Catalog Description of 

Machu Picchu

Digital Edition

by
Michael Andrews

 

Machu Picchu, Cusco, Sacsahuman, Incas, the Altaplana. 1976

 

202 11x14 inch pages of text integrated with 124 photographic elements and printed on 190 gram, Bright White Eclipse, a 100% rag, archival paper.  There are a total of 24 separate photographic pigment prints printed on 300 gram, Bright White Eclipse. Each print is numbered and signed by the author.

 

The edition is loose leaf in linen binding with the cover image in a recessed window.

 

The standard slipcase is made of various woods: Pine, Fir, Redwood, Cedar, Poplar For an additional $50.00  Oak, Mahogany or Maple may be ordered. For an additional $100.00 Rosewood, Teak, Walnut, Cherry, Padouk or Cocobolo may be ordered. The window is clear lucite. Individual prints are available in various sizes.

 

In early 1976, my friend Art and I traveled to Peru just  to see the Southern Cross and to become the living symbols of capitalistic  entrepreneurs, drug smugglers. I believed then, and believe now, that  the Law is merely an instrument to sanctify the crimes of the powerful  and to suppress the aspirations of the less privileged. All we learned  was that smuggling was a sucker's bet. The police do not play fair;  they cheat. They imprison the innocent in order to confiscate a camera  and to pad the statistics. They extort payment from the criminals  to permit them both to remain in the business of bleeding honest citizens  to death.

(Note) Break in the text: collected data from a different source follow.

ML estimates for known or invented materials (not simulated directly).

We ran ML-HSE06 on interstitial La in La6RhO12 (P-1) (remark: further charges may be stable) and found that its ε(0/-) − E_v is 1.78 eV.
We ran ML-HSE06 on Br_S in wurtzite-stannite Cu2MgSnS4 (remark: further charges may be stable) and found that its ε(0/-) − E_v is 1.23 eV.
When O_Cd in zinc-blende CdO is calculated with ML-DD-RSH-CAM (remark: further charges may be stable), the ε(0/-) − E_v is 1.72 eV.
We ran ML-HSE06 on Va_Cs in hexagonal CsTlSc2S4 (P-6m2) (remark: further charges may be stable) and found that its ε(0/-) − E_v is 0.05 eV.
When Li_Mg in triclinic MgGeN2 (P1) is calculated with ML-r2SCAN with HSE06 band edges (remark: further charges may be stable), the ε(0/-) − E_v is 1.02 eV.
We ran ML-r2SCAN with HSE06 band edges on Na_Mg in orthorhombic MgSe2O5 (Pbcn) (remark: further charges may be stable) and found that its ε(0/-) − E_v is 0.67 eV.
When N_O in tetragonal Ta9VO25 (I-4) is calculated with ML-HSE06 (remark: further charges may be stable), the ε(0/-) − E_v is 1.64 eV.
When C_As in trigonal CaMg2SbAs (P3m1) is calculated with ML-r2SCAN with HSE06 band edges (remark: further charges may be stable), the ε(0/-) − E_v is 0.11 eV.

Dylan was right, "To live outside the law you must be honest."  I might add that to live within the law one must be either a sacker  of cities or an impotent victim.    

So I opted to take my chances as a sheep among the wolves.  It is better to risk having your heart tore out and devoured than  it is to sell it for something as petty as money. I might add that  while it is ethically unsupportable to be a rapist and robber baron,  poverty is degrading.     Aside from the cheap education, it was the journey that  mattered. We traveled from Los Angeles to the terrors of the Lima  slums, to the whores, pimps, narcs, cocaine, fear, bad food, hotel  fires and on to the Andes, to Cusco, the fortress of Sacsahuaman, down the river Urubamba to Machu Picchu, the Incas, the stone walls,  mountains and condors.    

The Inca empire and its destruction become a metaphor for man as the victim of the cultures he creates and of his momentary escapes. We went higher, onto the Altaplana, Lake Titicaca, Bolivia, ancient Tihuanaca, La Paz and to the psychic rape of humanity by governments, police, law, and war. Finally, we returned to Los Angeles.    

Peru is one of those places, like India, where you can find everything at once: urban landscapes, the desert, the sea, the Andes, archaeological ruins, jungle, forest, Indians, dirt paths and jet-liners.    

It is worth it all just to sit on the Malacon in Lima and eat a bowl of Cevice, or to sit on the peak of Machu Picchu and watch the clouds march over the Andes.